Re: [PATCH v2 01/14] mm: Batch-copy PTE ranges during fork()

From: Barry Song
Date: Mon Nov 27 2023 - 05:00:18 EST


On Mon, Nov 27, 2023 at 10:35 PM Ryan Roberts <ryan.roberts@xxxxxxx> wrote:
>
> On 27/11/2023 08:42, Barry Song wrote:
> >>> + for (i = 0; i < nr; i++, page++) {
> >>> + if (anon) {
> >>> + /*
> >>> + * If this page may have been pinned by the
> >>> + * parent process, copy the page immediately for
> >>> + * the child so that we'll always guarantee the
> >>> + * pinned page won't be randomly replaced in the
> >>> + * future.
> >>> + */
> >>> + if (unlikely(page_try_dup_anon_rmap(
> >>> + page, false, src_vma))) {
> >>> + if (i != 0)
> >>> + break;
> >>> + /* Page may be pinned, we have to copy. */
> >>> + return copy_present_page(
> >>> + dst_vma, src_vma, dst_pte,
> >>> + src_pte, addr, rss, prealloc,
> >>> + page);
> >>> + }
> >>> + rss[MM_ANONPAGES]++;
> >>> + VM_BUG_ON(PageAnonExclusive(page));
> >>> + } else {
> >>> + page_dup_file_rmap(page, false);
> >>> + rss[mm_counter_file(page)]++;
> >>> + }
> >>> }
> >>> - rss[MM_ANONPAGES]++;
> >>> - } else if (page) {
> >>> - folio_get(folio);
> >>> - page_dup_file_rmap(page, false);
> >>> - rss[mm_counter_file(page)]++;
> >>> +
> >>> + nr = i;
> >>> + folio_ref_add(folio, nr);
> >>
> >> You're changing the order of mapcount vs. refcount increment.

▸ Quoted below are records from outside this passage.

How well do first-principles methods describe 1T-ZrSe2?

### Direct gap
| source | value | notes |
|---|---|---|
| experiment | 1.61 eV | smallest direct gap |
| QSGW with the vertex, on the r2SCAN+rVV10 structure | 2.08 eV | calculated |
| GW (G0W0 from LDA) | 1.53 eV | calculated |
| r2SCAN+rVV10 | 1.34 eV | calculated |
| HLE17, on the r2SCAN+rVV10 structure | 1.23 eV | calculated |
| G0W0 from r2SCAN, plus r2SCAN's shift by spin-orbit coupling, on the r2SCAN+rVV10 structure | 1.88 eV | calculated |
| PBE | 1.11 eV | calculated |
| PBEsol | 1.01 eV | calculated |
| mBJ, on the r2SCAN+rVV10 structure | 1.38 eV | calculated |
| r2SCAN | 1.43 eV | calculated |
| PBE0 | 2.51 eV | calculated |
| GW (G0W0 from PBE) | 1.84 eV | calculated |
| LAK, on the r2SCAN+rVV10 structure | 1.46 eV | calculated |
| GW (G0W0 from r2SCAN) | 2.02 eV | calculated |
| HSE06 | 1.80 eV | calculated |

### Cohesive energy
| source | value | notes |
|---|---|---|
| experiment | 5.09 eV per atom | heats of formation |
| r2SCAN+rVV10 | 5.36 eV/atom | calculated |
| r2SCAN | 5.16 eV/atom | calculated |
| AFQMC on cohesion (with the RPA's size correction) | 5.39 eV/atom | calculated |
| diffusion Monte Carlo on cohesion (with LDA's fixed nodes) | 5.28 eV/atom | calculated |

### Density
| source | value | notes |
|---|---|---|
| experiment | 5.47 g/cm³ | - |
| experiment | 5.48 g/cm³ | hexagonal |
| vdW-DF3-opt2 | 5.54 g/cm³ | calculated |
| optB86b-vdW | 5.49 g/cm³ | calculated |
| r2SCAN+D3(BJ) | 5.404 g/cm³ | calculated |
| r2SCAN+rVV10 | 5.38 g/cm³ | calculated |
| r2SCAN+D4 | 5.29 g/cm³ | calculated |
| r2SCAN | 5.13 g/cm³ | calculated |
| rev-vdW-DF2 | 5.48 g/cm³ | calculated |

### Lattice constant c
| source | value | notes |
|---|---|---|
| experiment | 6.14 Å | CdI2 type |
| experiment | 6.18 Å | CdI2 type |
| experiment | 6.148 Å | CdI2 type |
| HSEsol | 6.243 Å | calculated |
| rev-vdW-DF2 | 6.142 Å | calculated |
| r2SCAN+rVV10 | 6.183 Å | calculated |
| PBE0 | 6.786 Å | calculated |
| LAK | 6.422 Å | calculated |
| HSE06 | 6.777 Å | calculated |
| optB86b-vdW | 6.156 Å | calculated |
| r2SCAN0 | 6.421 Å | calculated |
| r2SCAN | 6.418 Å | calculated |
| vdW-DF3-opt2 | 6.107 Å | calculated |
| optB88-vdW | 6.204 Å | calculated |
| PBE | 6.883 Å | calculated |
| PBEsol | 6.136 Å | calculated |
| rVV10 | 6.19 Å | calculated |

### Lattice constant a
| source | value | notes |
|---|---|---|
| experiment | 3.766 Å | - |
| experiment | 3.79 Å | CdI2 type |
| experiment | 3.773 Å | CdI2 type |
| experiment | 3.77 Å | CdI2 type |
| SCAN | 3.804 Å | calculated |
| OFR2 | 3.764 Å | calculated |
| rev-vdW-DF2 | 3.765 Å | calculated |
| PBE | 3.798 Å | calculated |
| r2SCAN+D3 | 3.785 Å | calculated |
| HSEsol | 3.751 Å | calculated |
| PBE0 | 3.797 Å | calculated |
| optB88-vdW | 3.793 Å | calculated |
| MS2 | 3.783 Å | calculated |
| LDA | 3.694 Å | calculated |
| LAK | 3.862 Å | calculated |
| r2SCAN | 3.808 Å | calculated |
| PBEsol | 3.729 Å | calculated |
| HSE06 | 3.79 Å | calculated |

### Band gap
| source | value | notes |
|---|---|---|
| experiment | 1.2 eV | optical gap, C6 (CdI2 type), 298 K |
| experiment | 1.1 eV | 1T |
| experiment | 1.18 eV | - |
| experiment | 1.12 eV | single crystal, optical absorption |
| LDA | 0.20 eV | calculated |
| r2SCAN | 0.76 eV | calculated |
| QSGW, on the r2SCAN+rVV10 structure | 1.44 eV | calculated |
| GW (G0W0 from r2SCAN) | 1.21 eV | calculated |
| HSE06+D3(BJ) | 0.97 eV | calculated |
| r2SCAN0 | 2.02 eV | calculated |
| HLE17 | 0.67 eV | calculated |
| PBE0 | 1.76 eV | calculated |
| PBE | 0.41 eV | calculated |
| GW (G0W0 from PBE) | 0.87 eV | calculated |
| rev-vdW-DF2 | 0.16 eV | calculated |
| HSE12 | 1.21 eV | calculated |
| PBEsol | 0.09 eV | calculated |
| PBE0, on the r2SCAN+rVV10 structure | 1.60 eV | calculated |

magnetite (Fe3O4) (Fd-3m): theory against experiment

C44. Calculations give 65.4 GPa with BLYP, 57.9 GPa with revPBE, 60.6 GPa with DFT (PBE), 63.4 GPa with AM05, 63.3 GPa with DFT-LDA, 59 GPa with rVV10, 57.7 GPa with BEEF-vdW, 56.7 GPa with RPBE, 59.4 GPa with vdW-DF2 and 61.4 GPa with DFT (PBEsol). In the lab it is 97.1 GPa (magnetite, single crystal, 298 K), 95.5 GPa (magnetite, spinel, single crystal, 298 K), 98.7 GPa (magnetite, spinel, single crystal, 298 K) and 97 GPa (magnetite, single crystal).

Volume. Calculations give 10.53 Å³/atom with r2SCAN0, 10.64 Å³/atom with HSE06 hybrid DFT, 10.09 Å³/atom with DFT (PBEsol), 10.53 Å³/atom with DFT (PBE), 9.54 Å³/atom with DFT-LDA, 10.89 Å³/atom with BLYP, 10.78 Å³/atom with BEEF-vdW, 10.64 Å³/atom with rVV10, 10.8 Å³/atom with revPBE, 10.88 Å³/atom with B3LYP, 10.63 Å³/atom with PBE0, 10.9 Å³/atom with RPBE, 10.16 Å³/atom with PBEsol, at 300 K with vibrations, on the crystal relaxed again in that and 10.41 Å³/atom with r2SCAN meta-GGA. Experiment gives 10.57 Å³/atom (diffraction).

Shear modulus. Calculations give 52.3 GPa with BEEF-vdW, 57.2 GPa with AM05, 50.4 GPa with RPBE, 54.6 GPa with DFT (PBE), 56.1 GPa with BLYP, 53.9 GPa with DFT-LDA, 51.7 GPa with revPBE, 53.2 GPa with rVV10, 56 GPa with DFT (PBEsol) and 51.2 GPa with vdW-DF2. Experiment gives 60.3 GPa (magnetite, inverse spinel, single crystal, VRH average from single-crystal constants, GHz ultrasonic interferometry).

C11. Calculations give 218 GPa with BLYP, 231 GPa with rVV10, 243 GPa with AM05, 218 GPa with revPBE, 222 GPa with BEEF-vdW, 212 GPa with RPBE, 209 GPa with vdW-DF2, 216 GPa with DFT-LDA, 232 GPa with DFT (PBE) and 249 GPa with DFT (PBEsol). Experiment gives 273 GPa (magnetite, single crystal, 298 K), 272.5 GPa (magnetite, single crystal), 275 GPa (magnetite, spinel, single crystal, 298 K) and 270 GPa (magnetite, spinel, single crystal, 298 K).

Bulk modulus. Calculations give 159 GPa with revPBE, 154 GPa with vdW-DF2, 156 GPa with RPBE, 159 GPa with BLYP, 159 GPa with DFT-LDA, 170 GPa with DFT (PBE), 176 GPa with PBEsol, Reuss's bound at 300 K, on the crystal relaxed again in that, 178 GPa with AM05, 162 GPa with BEEF-vdW, 184 GPa with DFT (PBEsol) and 170 GPa with rVV10. In the lab it is 186 GPa (magnetite, K' fixed at 4, high-pressure X-ray diffraction) and 185.7 GPa (magnetite, inverse spinel, single crystal, adiabatic, GHz ultrasonic interferometry).

Formation energy. Calculations give -1.645 eV/atom with PBE+U, -1.729 eV/atom with HSE06 hybrid DFT, -1.396 eV/atom with rev-vdW-DF2, -1.489 eV/atom with optB88-vdW, -1.28 eV/atom with DFT (PBE), -1.391 eV/atom with BLYP, -1.737 eV/atom with PBE0, -1.154 eV/atom with revPBE, -1.316 eV/atom with DFT (PBEsol), -1.639 eV/atom with r2SCAN meta-GGA, -1.65 eV/atom with r2SCAN+U, -2.011 eV/atom with r2SCAN0, -1.753 eV/atom with HSEsol and -1.394 eV/atom with DFT-LDA. Measurements give -1117 kJ/mol, or -1.654 eV/atom (formation enthalpy, cubic, 293 K).

Density. Calculations give 5.206 g/cm³ with DFT (PBE), 5.28 g/cm³ with r2SCAN meta-GGA, 5.16 g/cm³ with HSE06 hybrid DFT and 5.43 g/cm³ with DFT (PBEsol). In the lab it is 5.2 g/cm³ (inverse spinel), 5.24 g/cm³ (spinel, X-ray density), 5.1 g/cm³ (298 K) and 5.18 g/cm³ (magnetite, inverse spinel).

Resistivity at 300 K. Calculations give 294 μΩ cm with phonons alone in PBEsol, with the spins held in order, at 300 K. In the lab it is 5200 μΩ cm (magnetite, 298 K) and 5000 μΩ cm (conductivity, approximate, above Verwey transition).

Young's modulus. Calculations give 148 GPa with DFT (PBE), 140 GPa with revPBE, 138 GPa with vdW-DF2, 144 GPa with rVV10, 151 GPa with BLYP, 145 GPa with DFT-LDA, 137 GPa with RPBE, 155 GPa with AM05, 142 GPa with BEEF-vdW and 152 GPa with DFT (PBEsol). Experiment gives 230 GPa (cubic, 293 K, polycrystal average from single-crystal data) and 230.8 GPa (magnetite).

Longitudinal speed of sound. Calculations give 6.88 km/s with DFT (PBEsol), 6.7 km/s with revPBE, 6.83 km/s with rVV10, 6.65 km/s with RPBE, 6.83 km/s with AM05, 6.82 km/s with DFT (PBE), 6.34 km/s with DFT-LDA, 6.74 km/s with BEEF-vdW, 6.81 km/s with BLYP and 6.71 km/s with vdW-DF2. Experiment gives 7.38 km/s (magnetite, isotropic polycrystalline average), 7410 m/s, or 7.41 km/s (magnetite), 7.4 km/s (magnetite, mean value for mineral) and 7157 m/s, or 7.157 km/s (magnetite, inverse spinel, single crystal, isotropic average from single-crystal constants, GHz ultrasonic interferometry).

NbAu2 (P6/mmm): calculated and measured properties

Volume
- calculated, rMS-RPBEl: 16.95 Å³/atom
- calculated, revPBE: 17.79 Å³/atom
- calculated, MS-PBEl: 16.86 Å³/atom
- calculated, MACE-MPA-0 (a learned potential that was trained on PBE), at its own relaxed structure and not DFT's: 17.5 Å³/atom
- calculated, r2SCAN: 17.21 Å³/atom
- calculated, PET-MAD-S 1.6 (machine-learned potential): 17.26 Å³/atom
- calculated, r2SCAN+rVV10: 17 Å³/atom
- calculated, LDA: 16.5 Å³/atom
- calculated, PBE: 17.54 Å³/atom
- calculated, PBE0: 17.07 Å³/atom
- calculated, MACE-MPA-0 (machine-learned potential): 17.5 Å³/atom
- calculated, OFR2: 16.91 Å³/atom
- calculated, MS2: 16.81 Å³/atom
- calculated, HSE06: 17.06 Å³/atom
- experiment: 16.69 Å³/atom (diffraction)
- experiment: 16.89 Å³/atom (diffraction)

Lattice constant c
- calculated, r2SCAN0: 2.708 Å
- calculated, PBEsol: 2.728 Å
- calculated, HSE06: 2.723 Å
- calculated, BLYP: 2.809 Å
- calculated, PBE: 2.764 Å
- calculated, PBE0: 2.722 Å
- calculated, LAK: 2.792 Å
- calculated, vdW-DF2: 2.847 Å
- calculated, B3LYP: 2.759 Å
- calculated, rev-vdW-DF2: 2.748 Å
- calculated, LDA: 2.708 Å
- calculated, r2SCAN-L: 2.76 Å
- calculated, r2SCAN: 2.743 Å
- calculated, r2SCANh: 2.726 Å
- experiment: 2.73 Å (diffraction)
- experiment: 2.72 Å (diffraction)

Lattice constant a
- calculated, PBE: 4.689 Å
- calculated, PBEsol: 4.622 Å
- calculated, HSE06+D3: 4.586 Å
- calculated, HSE06: 4.648 Å
- calculated, r2SCAN: 4.661 Å
- calculated, PBE+D3: 4.633 Å
- calculated, BEEF-vdW: 4.725 Å
- calculated, PBE0: 4.661 Å
- calculated, revPBE: 4.712 Å
- calculated, r2SCAN+D4: 4.649 Å
- calculated, vdW-DF2: 4.847 Å
- calculated, RPBE: 4.722 Å
- calculated, LDA: 4.589 Å
- calculated, OFR2: 4.636 Å
- experiment: 4.61 Å (diffraction)
- experiment: 4.63 Å (diffraction)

ZnRh2O4 (Fd-3m): calculated and measured properties

Lattice constant a: calculated: r²SCAN 8.533 Å; GGA-PBE 8.617 Å; GGA-PBEsol 8.496 Å | measured: 8.537 Å (spinel); 8.52 Å (spinel); 8.54 Å (powder); 8.505 Å (cubic spinel, 300 K, powder X-ray diffraction)
Volume: calculated: SevenNet-l3i5 (machine-learned potential) 11.56 Å³/atom; CHGNet 0.3.0 (machine-learned potential) 11.57 Å³/atom; revPBE 11.69 Å³/atom; r2SCAN+rVV10 10.95 Å³/atom; GGA-PBEsol 10.95 Å³/atom; MACE-MPA-0 (machine-learned potential) 11.55 Å³/atom; r²SCAN 11.05 Å³/atom; PET-OMat-S+D3(BJ) (machine-learned potential) 11.19 Å³/atom; DFT-LDA 10.66 Å³/atom; r2SCAN+D3(BJ)-ATM 10.99 Å³/atom; HSE 10.96 Å³/atom; GGA-PBE 11.43 Å³/atom; PET-MAD-S 1.6 (machine-learned potential) 11.05 Å³/atom | measured: 11.12 Å³/atom (diffraction)
Band gap: calculated: GW (G₀W₀@r2SCAN) 2.33 eV; DFT-LDA 0.80 eV; r²SCAN 1.37 eV; r2SCAN-L 1.15 eV; revPBE 0.88 eV; GGA-PBEsol 0.85 eV; r2SCAN+D3(BJ)-ATM 1.39 eV; optB88-vdW 0.99 eV; evGW0 2.56 eV; PBEsol+U 0.86 eV; PW91 0.96 eV; HSE 2.90 eV; GGA-PBE 0.86 eV; LDA+U 0.80 eV | measured: 2.2 eV (spinel, approximate); 2.1 eV (normal spinel, approximate; ligand-field gap)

CeZn (Pm-3m): theory against experiment

Band gap. Calculations give 0.00 eV with r²SCAN. Measurements give 0 eV (CsCl type, a metal, no gap).

Volume. Calculations give 24.9 Å³/atom with r²SCAN. Experiment gives 25.33 Å³/atom (diffraction).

Don't.
> >> Make sure your refcount >= mapcount.
> >>
> >> You can do that easily by doing the folio_ref_add(folio, nr) first and
> >> then decrementing in case of error accordingly. Errors due to pinned
> >> pages are the corner case.
> >>
> >> I'll note that it will make a lot of sense to have batch variants of
> >> page_try_dup_anon_rmap() and page_dup_file_rmap().
> >>
> >
> > i still don't understand why it is not a entire map+1, but an increment
> > in each basepage.
>
> Because we are PTE-mapping the folio, we have to account each individual page.
> If we accounted the entire folio, where would we unaccount it? Each page can be
> unmapped individually (e.g. munmap() part of the folio) so need to account each
> page. When PMD mapping, the whole thing is either mapped or unmapped, and its
> atomic, so we can account the entire thing.

Hi Ryan,

There is no problem. for example, a large folio is entirely mapped in
process A with CONPTE,
and only page2 is mapped in process B.
then we will have

entire_map = 0
page0.map = -1
page1.map = -1
page2.map = 0
page3.map = -1
....

>
> >
> > as long as it is a CONTPTE large folio, there is no much difference with
> > PMD-mapped large folio. it has all the chance to be DoubleMap and need
> > split.
> >
> > When A and B share a CONTPTE large folio, we do madvise(DONTNEED) or any
> > similar things on a part of the large folio in process A,
> >
> > this large folio will have partially mapped subpage in A (all CONTPE bits
> > in all subpages need to be removed though we only unmap a part of the
> > large folioas HW requires consistent CONTPTEs); and it has entire map in
> > process B(all PTEs are still CONPTES in process B).
> >
> > isn't it more sensible for this large folios to have entire_map = 0(for
> > process B), and subpages which are still mapped in process A has map_count
> > =0? (start from -1).
> >
> >> Especially, the batch variant of page_try_dup_anon_rmap() would only
> >> check once if the folio maybe pinned, and in that case, you can simply
> >> drop all references again. So you either have all or no ptes to process,
> >> which makes that code easier.
>
> I'm afraid this doesn't make sense to me. Perhaps I've misunderstood. But
> fundamentally you can only use entire_mapcount if its only possible to map and
> unmap the whole folio atomically.



My point is that CONTPEs should either all-set in all 16 PTEs or all are dropped
in 16 PTEs. if all PTEs have CONT, it is entirely mapped; otherwise,
it is partially
mapped. if a large folio is mapped in one processes with all CONTPTEs
and meanwhile in another process with partial mapping(w/o CONTPTE), it is
DoubleMapped.

Since we always hold ptl to set or drop CONTPTE bits, set/drop is
still atomic in a
spinlock area.

>
> >>
> >> But that can be added on top, and I'll happily do that.
> >>
> >> --
> >> Cheers,
> >>
> >> David / dhildenb
> >

Thanks
Barry